Problem 1. List the photographers credited in the article on the National Geographic travel photo contest.
Problem 2. According to the article on the National Geographic travel photo contest, how much money does the top prize winner receive?

Page extract.
=== Section Start ===
April 13, 2018 08:44 IST

Travel photographers take note!

The competition is already fierce in the National Geographic Travel Photographer of the Year Contest 2018, now underway. National Geographic editors have pulled together some of their favourite entries so far from all three categories -- Nature, People and Cities.

Once the competition closes, a panel of judges, selected by National Geographic Travel, will choose a winner in each of the categories and also name an overall winner. A public vote will also see a people’s choice winner named.

The photographer scooping the top prize will win $10,000 and have their winning image posted on the Nat Geo Travel Instagram account.

The contest is now open and entries can be submitted until May 31, 2018. 

(Click on the photos for full-screen resolution)


Nakameguro Cherry Blossoms
National Geographic

Nakameguro Cherry Blossoms - Illuminated cherry blossoms at night were fantastic and beautiful.
Photograph: Hiroki Inoue/National Geographic Travel Photographer of the Year Contest

Rhino Silhouette
National Geographic

Took an early ride out from the camp in Masai Mara national park, searching for the great migration, where I saw a rhino from far away standing beside a tree. The back lit from the early sun was too strong, so I took a silhouette instead.
Photograph: Khai Chuin Sim/National Geographic Travel Photographer of the Year Contest

Grand Canyon just after the rain
National Geographic

Just at the time of sunrise a storm approached the south rim and I almost packed my gears. But it cleared for a temporary period of time giving this amazing view from Powell Point. My first trip to this magnificent landmark left me speechless while I was clicking this shot.
Photograph: Naresh Balaguru/National Geographic Travel Photographer of the Year Contest

Lava falls
National Geographic

Lava falls into the sea. Explosions occurred and there was warm smoke. My camera lens became fog up.
Photograph: Tetsuya Nomura/National Geographic Travel Photographer of the Year Contest

Dry Jamuna River
National Geographic

Jamuna river has almost dried up during the dry season. This aerial photograph was taken from Prem Jamunar Ghat’s point in Sariakandi upazila of Bogra, Bangladesh.
Photograph: Md Tanveer Hassan Rohan/National Geographic Travel Photographer of the Year Contest

National Geographic

These Rajasthani sisters were sitting on the staircase inside of their house relaxing and enjoy a cup of masala chai.
=== Section End ===
Supplied entries.
=== Section Start ===
compound & symmetry & method & result \\
\hline
ThC$_{4}$ & P$\bar{3}$m1 & DFT-r2SCAN & highest Γ-point phonon frequency without LO–TO splitting 1457 cm-1; lowest optical phonon frequency 54 cm-1; RMS phonon frequency 793 cm-1 \\
HgCl$_{2}$·H$_{2}$O & P2$_{1}$ & r2SCAN+rVV10 & highest Γ-point phonon frequency without LO–TO splitting 3697 cm-1; Raman shift of the strongest line from 120 to 400 cm⁻¹ 315 cm-1; scattering efficiency S of the strongest band at Raman shifts from 120 to 400 cm⁻¹ 559.3 10⁻⁹ per cm and steradian; total Raman efficiency S$_{tot}$ in the 120–400 cm⁻¹ window without LO lines 732.3 10⁻⁹ per cm and steradian; peak area of the strongest Raman mode in the 120–400 cm⁻¹ region normalized to the area of the entire spectrum 31 % \\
First-principles data

* Sb2FeAlO6 (C2/m): MACE-MPA-0 (machine-learned potential) (remark: without LO-TO splitting) highest optical phonon frequency at Γ 705 cm-1
* Ga1 N3 Sc2 (P-3m1, No. 164), at the lattice parameters of Sc2InN3: DFT-PBEsol (remark: without LO-TO splitting) highest optical phonon frequency at Γ 580 cm-1
* Mo1 Se8 Ta2 (Cmmm, No. 65): PET-OMAD-S (machine-learned potential) (remark: without LO-TO splitting) highest optical phonon frequency at Γ 323 cm-1
* MgY2O4 (I4/mmm): MACE-MPA-0 (machine-learned potential) (remark: without LO-TO splitting) highest optical phonon frequency at Γ 808 cm-1
* CaF2-type CoSi2, ε_[111] = +2.4%, uniaxial: DFT (LDA) (remark: without LO-TO splitting) highest optical phonon frequency at Γ 346 cm-1
* Ga1 Na1 Se2 (I4/mcm, No. 140): PET-OMat-S (machine-learned potential) (remark: without LO-TO splitting) highest optical phonon frequency at Γ 267 cm-1
* Al1 In2 O6 Sc1 (R3, No. 146): SevenNet-0 (machine-learned potential) (remark: without LO-TO splitting) highest optical phonon frequency at Γ 623 cm-1
* AlInN2 (P3m1): DFT (LDA) (remark: without LO-TO splitting) highest optical phonon frequency at Γ 723 cm-1
* galena (PbS) (Fm-3m): DFT-PBEsol (remark: without LO-TO splitting) highest optical phonon frequency at Γ 75 cm-1; vs measured: highest zone-centre phonon 65.04 cm⁻¹ (300 K, zone-centre TO phonon)
* ordered InAs0.5P0.5 (P-4m2, No. 115), (001) plane strained biaxially by -2.4%: DFT (r2SCAN) (remark: without LO-TO splitting) highest optical phonon frequency at Γ 311 cm-1
* rock-salt SrSe: DFT (r2SCAN) (remark: without LO-TO splitting) highest optical phonon frequency at Γ 137 cm-1; vs measured: zone-centre TO phonon 141 cm⁻¹
* PbAl2SnO6 (P-3m1): SevenNet-l3i5 (machine-learned potential) (remark: without LO-TO splitting) highest optical phonon frequency at Γ 762 cm-1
At the r²SCAN level, Fe2Pd8In (C2/m) shows a Bader partial charge averaged over Fe sites of 0.81 e, a Bader partial charge averaged over Pd sites of -0.30 e and a Bader partial charge averaged over In sites of 0.81 e.
At the r2SCAN+rVV10 level, C19H18O (C2) shows a Bader partial charge averaged over C sites of 0.01 e, a Bader partial charge averaged over H sites of 0.05 e and a Bader partial charge averaged over O sites of -1.19 e.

Computed values

[r²SCAN] Nb5Ir4Pt (P4/mmm): formation energy = -0.6 eV/atom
[LAK on r2SCAN geometries] a-InGaZnO₄ (cooling rate 270 K/ps), O atom (bonded to 1 In and 3 Ga; 3.80 Å from the defect) at interstitial H (charge +1; as a hydroxyl; nearest metals Ga at 2.3 Å, Ga at 2.5 Å, In at 3.2 Å, Ga at 3.4 Å and In at 3.5 Å) (remark: such values missed their lab check; a learned potential made the glass; includes a lasting rearrangement of the glass): C_Q (e²qQ/h) of ¹⁷O = -3.10 MHz
[PBE0-D3(BJ)//ωB97X-D3(BJ)] gas-phase ion-pair formation e⁻ + SnMe2(iPr) → SnMe2⁻ + iPr⁺ + e⁻ (remark: not checked against measurements): minimum energy thermochemically required for the reaction at 0 K = 7.91 eV
[DFT (r2SCAN)] P21/c monoclinic phase of Hf₀.₅Zr₀.₅O₂ with Co dopants at 9.38% of cation sites and charge-neutralizing O vacancies at 4.69% of sites, σ = 0, single SQS configuration, Zr₁₅Hf₁₄Co₃O₆₁ (remark: not checked against measurements): orientationally averaged ε_∞ = 4.66
[binary-encounter-Bethe (BEB) theory on Hartree-Fock orbitals with an ωB97M-V threshold] gaseous GeH2(NMe2)2, name: bis(dimethylamino)germane (remark: not checked against measurements): maximum total electron ionization cross section σ_max = 19.4 Å², electron kinetic energy at the ionisation cross-section peak (E_peak) = 74 eV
Computed values

We ran DFT-r2SCAN on a slab cut parallel to the (110) plane of Cl1 Cs1 (approximately 8 Å thick, with Tl on the outermost Cs sites) and found that its electron affinity (EA) is 3.53 eV.
We ran PBE+D3 on a free-standing 2D crystal of trigonal ordered In0.5Ga0.5S0.5Se0.5 (space group P3m1) (2 layers thick) and found that its conduction-band effective mass is 0.17 m₀.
Simulation summary

## orthorhombic CaAlF$_5$ (No. 20)
HSE06 hybrid DFT results
computed minimum direct band gap: 9.63 eV

## monoclinic LiN$_3$ (No. 12)
r2SCAN meta-GGA results
computed minimum direct band gap: 4.65 eV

Calculated properties

When a Zn atom (with a share of the trapped electrons; neighbours O at 1.94, 2.14 and 2.19 Å; nearest metal In at 2.58 Å; 3.68 Å from the defect) at interstitial H (charge -1; as a hydroxyl; nearest metals Ga at 2.5 Å, Ga at 2.5 Å, Zn at 2.6 Å, Zn at 3.0 Å and In at 3.3 Å) in am-InGaZnO₄ is calculated with r2SCAN ΔSCF (remark: not checked against measurements; a learned potential made the glass; it may ionize in a larger cell; metals trap two of the electrons, and in HSE06 such forms are almost never as stable as charge +1; includes a lasting rearrangement of the glass; without the cell's charged background, about 0.2 eV higher per unit of positive charge), the core-electron binding energy shift ΔCEBE of Zn 2p from the Zn mean in the defect-free film is -0.40 eV.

Simulation summary

compound & case & functional & remark & Bader charge of the attacked Nb [e] & Bader charge of the leaving O [e] \\
\hline
Nb$_{2}$O$_{5}$ with an amorphous structure & reaction Nb-O + H2O → Nb-OH + H-O of one molecule with one Nb-O bond, at one 3.99 Å bond picked for a low transition state, with the attacked Nb bonded to 6 O, and the leaving O to 2 Nb at angles of 55° and 167° to the bond, before the molecule comes & r2SCAN+rVV10 & a learned potential made the glass & 2.81 & -1.05 \\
ordered Ge₀.₅Si₂.₅C [Pmm2], uniaxial [100] strain of +1.2% / HSE06 (remark: doubtful) / theoretical band gap 0.28 eV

Compound; Space group; System; Method; Remark; Result
the gas-phase dissociation SnCl2(OH) → SnCl2 + OH; -; -; r2SCAN-D4//ωB97X-D3(BJ); not checked against measurements; D_0 1.94 eV
Cu(100) + 1.0 H/nm² (adsorbed on the bare surface); -; reaction H(g) → H(surface), periodic surface cell, 1.01 nm² in area; rev-vdW-DF2//r2SCAN+rVV10; r2SCAN+rVV10 missed its lab check; average reaction energy from zero to this coverage -2.53 eV
beta-N4Si3; P63/m; Os substitutional on Si (Os_{Si}), lowest-energy configuration for each charge state; DD-r2SCAN; "the supercell may bias an open shell's anisotropy; not checked against measurements"; "strain derivative of the defect formation energy, dE_f/dε, for biaxial tension in the (001) plane, q = +1, EF at the VBM -129 meV/%; lowest slope of formation energy vs. tensile strain among defect orientations, uniaxial stress along [100], charge +1, Fermi level at the valence band maximum -84 meV/%; maximum strain derivative of the defect formation energy over orientations, uniaxial tension along [100], charge state +1, Fermi level at the VBM 21 meV/%"
F in place of one Ti atom 2.2 Å below the TiN(100) surface; -; fluorine relaxes away from the ideal site; r2SCAN+rVV10 on rescaled rev-vdW-DF2 geometries; "the same calculation in rev-vdW-DF2 missed its lab check on pure metals; metastable, as a structure with a displaced host atom lies lower; reference state: run without spin, though it may be magnetic"; solute segregation energy (zero at the corresponding site 4.2 Å deep, negative where this site is more stable) -0.82 eV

Calculated properties

1. Co1 Si1 (P2_13, cubic), bound C–vacancy pair, with the vacancy on the Co site,, 2 Co and 4 Si around the carbon atom: r²SCAN minimum C-Co distance 1.89 angstrom, minimum C-Si distance 1.92 angstrom, distance from C to the nearest ideal Co lattice site (vacant) 1.08 angstrom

Formula; System; Theory; Remark; Quadrupole coupling C_Q of ¹⁷O [MHz]; Field-gradient asymmetry η
amorphous InGaZnO4 of low density (5.53 g/cm³); "O atom (bonded to 1 In, 1 Ga and 1 Zn; to 1 In, 1 Ga and 2 Zn without the defect; 2.23 Å from the defect) at an O vacancy (charge 0; the missing O was bonded to 1 In, 2 Ga and 1 Zn; nearest metals Ga at 1.7 Å, Zn at 1.8 Å, In at 2.4 Å, Ga at 2.5 Å and Ga at 3.4 Å)"; DFT-r2SCAN; "such values missed their lab check; a learned potential made the glass"; 5.00; 0.86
{"compound": "TiFe14Ga", "space_group": "Cmmm", "method": "r2SCAN", "largest atomic moment [μB]": 2.82, "magnetisation [T]": 2.07, "size of the spin polarisation at Fermi level [%]": 28}
{"compound": "Co1 O5 Ru1 Sr1", "space_group": "C2/c", "method": "r2SCAN", "largest atomic moment [μB]": 2.57, "magnetisation [T]": 0.11}
{"compound": "ZnNi8Co3(PO4)8", "space_group": "P1", "method": "r2SCAN+U", "remark": "the magnetic order is undecided", "largest atomic moment [μB]": 2.61, "magnetisation [T]": 0.06, "lead of parallel spins over the best other order [meV per magnetic atom]": -5}
{"compound": "La1 O8 Ru1 Sr3 Zn1", "space_group": "Amm2", "method": "r2SCAN+rVV10", "remark": "the magnetic order is undecided", "largest atomic moment [μB]": 1.51, "magnetisation [T]": 0.00, "lead of parallel spins over the best other order [meV per magnetic atom]": -7}
{"compound": "Ir1 O6 W1", "space_group": "P21/c", "method": "r2SCAN", "largest atomic moment [μB]": 0.62, "magnetisation [T]": 0.00, "size of the spin polarisation at Fermi level [%]": 0.00, "lead of parallel spins over the best other order [meV per magnetic atom]": -84}
{"compound": "Co1 Hf1 Sn1", "space_group": "P-62m", "method": "r2SCAN", "largest atomic moment [μB]": 1.24, "magnetisation [T]": 0.00, "size of the spin polarisation at Fermi level [%]": 0.00, "lead of parallel spins over the best other order [meV per magnetic atom]": -73}
{"compound": "Cu3 S8 Sn3", "space_group": "R-3m", "method": "r2SCAN+rVV10", "largest atomic moment [μB]": 0.37, "magnetisation [T]": 0.04, "size of the spin polarisation at Fermi level [%]": 100, "lead of parallel spins over the best other order [meV per magnetic atom]": 15}
{"compound": "In1 Sc1", "space_group": "P4/mmm", "method": "r2SCAN", "largest atomic moment [μB]": 0.40, "magnetisation [T]": 0.00, "size of the spin polarisation at Fermi level [%]": 0.00, "lead of parallel spins over the best other order [meV per magnetic atom]": -4}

(010) MgY2HfO6 surface (P21/c, No. 14), slab thickness = 11.3 Å by DFT-PBEsol => calculated band gap 3.39 eV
Computed values

Compound	Space group	System	Theory	Remark	Ionisation energy [eV]
MgNiO3	R-3	(0001) surface, 4.5 Å film	DFT-r2SCAN	-	4.67
CrTi2Te4	-	(110) film, about 7 Å thick (on the ordered crystal's own axes), with S for the outermost Te	DFT-r2SCAN	doubtful	4.72
Mg2Zn2Se3Te	Cm	(010) surface, 4.2 Å film	r2SCAN+D3(BJ)	-	6.18
(010) Li2ZrO3 surface	Cmmm, no. 65	9.5 Å thick layer	DFT-HSE06	-	7.02
(001) Y2Se3 surface	Fddd, no. 70	18.1 Å thick layer	SG4	-	5.04
(100) Sr2BeP2 surface	Cmc21, no. 36	5.9 Å thick layer	HSEsol+SOC	-	4.18
CdAlCl4	P-1, no. 2	freestanding sheet, 2-layer-thick film	HSE06+D3	-	7.00
GdCuO2	-	film, in (11-20) orientation,, thickness: approx. 7 Å, indexing: ordered cell, substitution: Ga for outermost Gd	DFT-HSE06	-	6.07
LiBa2CuP2	P-6m2	(11-20) surface, 4.3 Å film	HLE16	-	2.74
Ga2TeSe	C2/m	sheet, 2 layers	rVV10	-	5.29
(010) LuSeO3Cl surface	Pnma, no. 62	10.2 Å thick layer	DFT-r2SCAN	-	7.57
(11-20) Cd3STe2 surface	P3m1, no. 156	4.4 Å thick layer	r2SCAN+D3(BJ)-ATM	-	5.79
GeP	P-3m1	sheet, 1 layer	HSE06+D3(BJ)	-	6.27
Mo2SeS3	Pm	sheet, 3 layers	rev-vdW-DF2	doubtful	5.87
(001) LaSbO4 surface	I41/a, no. 88	5.8 Å thick layer	DFT-HSE06	-	8.13
(10-10) Pb4S2SeTe surface	R-3m, no. 166	6.2 Å thick layer	DFT-HSE06	-	4.84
=== Section End ===
Result 1.
- Hiroki Inoue
- Khai Chuin Sim
- Naresh Balaguru
- Tetsuya Nomura
- Md Tanveer Hassan Rohan

Result 2. $10,000